Ex-UBS Executive Ghavami Guilty in Municipal Bid-Rig Case

Ex-UBS AG managing director Peter Ghavami and his former colleagues were found guilty in Manhattan federal court today of rigging bids for contracts to invest the proceeds of municipal bond sales.

Jurors found Ghavami and former UBS employees Gary Heinz and Michael Welty guilty of conspiring to rig bids. The three were accused of defrauding municipal-bond issuers by manipulating the competitive bidding process for investment transactions. Zurich-based UBS and other banks have paid more than $700 million to settle U.S. claims over the scheme.

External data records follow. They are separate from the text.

First-principles data

Crystal & Symmetry & Theory & Result \\
\hline
InNi$_{2}$CoC & P4/mmm & DFT-r2SCAN & optical dielectric constant (real part, 633 nm) 2.6; optical dielectric constant (imaginary part, 633 nm) 14 \\
Zr$_{4}$CoS$_{8}$ & C2/m & DFT-r2SCAN & Fermi-level DOS projected onto Co 3d orbitals (per eV per Co atom) 0.27; Fermi-level DOS projected onto Zr 4d orbitals (per eV per Zr atom) 0.72; Fermi-level DOS projected onto S 3p orbitals (per eV per S atom) 0.090 \\
TiSb$_{3}$P$_{6}$O$_{24}$ & R3 & r²SCAN+U & mean Bader effective charge Q$_{B}$ of Ti 2.53 e; mean Bader effective charge Q$_{B}$ of Sb 3.10 e; mean Bader effective charge Q$_{B}$ of P 3.91 e; mean Bader effective charge Q$_{B}$ of O -1.47 e \\
MgTiPt6 & P4/mmm & DFT-r2SCAN & bulk modulus B 231 GPa \\
Mo$_{3}$Ta$_{4}$Ti$_{4}$ & C2/m & DFT-r2SCAN & heat of formation -0.06 eV atom⁻¹ \\
Au$_{6}$Zr$_{2}$Mg & C2/m & DFT-r2SCAN & Mg–Au nearest-neighbor distance 2.85 Å; Zr–Au nearest-neighbor distance 2.87 Å \\
Rh$_{5}$Mo$_{4}$V & Pmmm & DFT-r2SCAN & Fermi-level DOS projected onto V 3d orbitals (per eV per V atom) 1.20; Fermi-level DOS projected onto Mo 4d orbitals (per eV per Mo atom) 0.63; Fermi-level DOS projected onto Rh 4d orbitals (per eV per Rh atom) 0.36 \\
Ti$_{2}$NpNa$_{3}$S$_{6}$ & C2/m & DFT-r2SCAN & plasma energy ħω_p 1.43 eV; rms electron group velocity at E$_{F}$ 1.91 ×10⁵ m/s; product of electrical resistivity ρ and carrier mean free path λ 51.2 ×10⁻¹⁶ Ω m²; smallest intraband plasma frequency 0.36 eV; maximum Drude plasma frequency 1.93 eV; product of resistivity and electron mean free path along the most favourable axis 27.2 ×10⁻¹⁶ Ω m² \\
filled skutterudite Os$_{4}$NdSb$_{12}$ & - & DFT-r2SCAN & unscreened Drude ħω_p 1.89 eV; energy of the lowest plasmon mode 16.65 eV; solar energy absorption of an opaque layer 53 %; visible light transmittance of a 10 nm film 22 %; interband ε$_{2}$ averaged over 800–2500 nm 9.6 \\
AgBaSi$_{3}$ & I4mm & DFT-r2SCAN & V/N 21.0 A^3/atom \\
Y3BiS2 & P-3m1 & DFT-r2SCAN & computed energy band gap 0.00 eV \\
La4Mg & I4/mmm & DFT-r2SCAN & unscreened Drude ħω_p 3.06 eV; minimum principal-axis bare plasma energy ħω_p,min 2.28 eV; energy of the lowest plasmon mode 9.84 eV; localised surface plasmon Q factor (−ε$_{1}$/ε$_{2}$) for 633 nm light 0.35; solar energy absorption of an opaque layer 35 %; visible light transmittance of a 10 nm film 21 % \\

Issuers of tax-exempt municipal bonds must use competitive bidding when selecting firms to handle deals to invest the proceeds, according to the indictment filed in the case. Prosecutors alleged that the defendants skirted that requirement by colluding with competitors to set bid prices, often to deliberately lose the auctions.

Former UBS employee Mark Zaino, a key witness who testified for the government under a cooperation agreement, told jurors that defendants sometimes solicited intentional losing bids and gave information to favored bidders to rig outcomes.

The case is U.S. v. Ghavami, 10-cr-1217, U.S. District Court, Southern District of New York (Manhattan).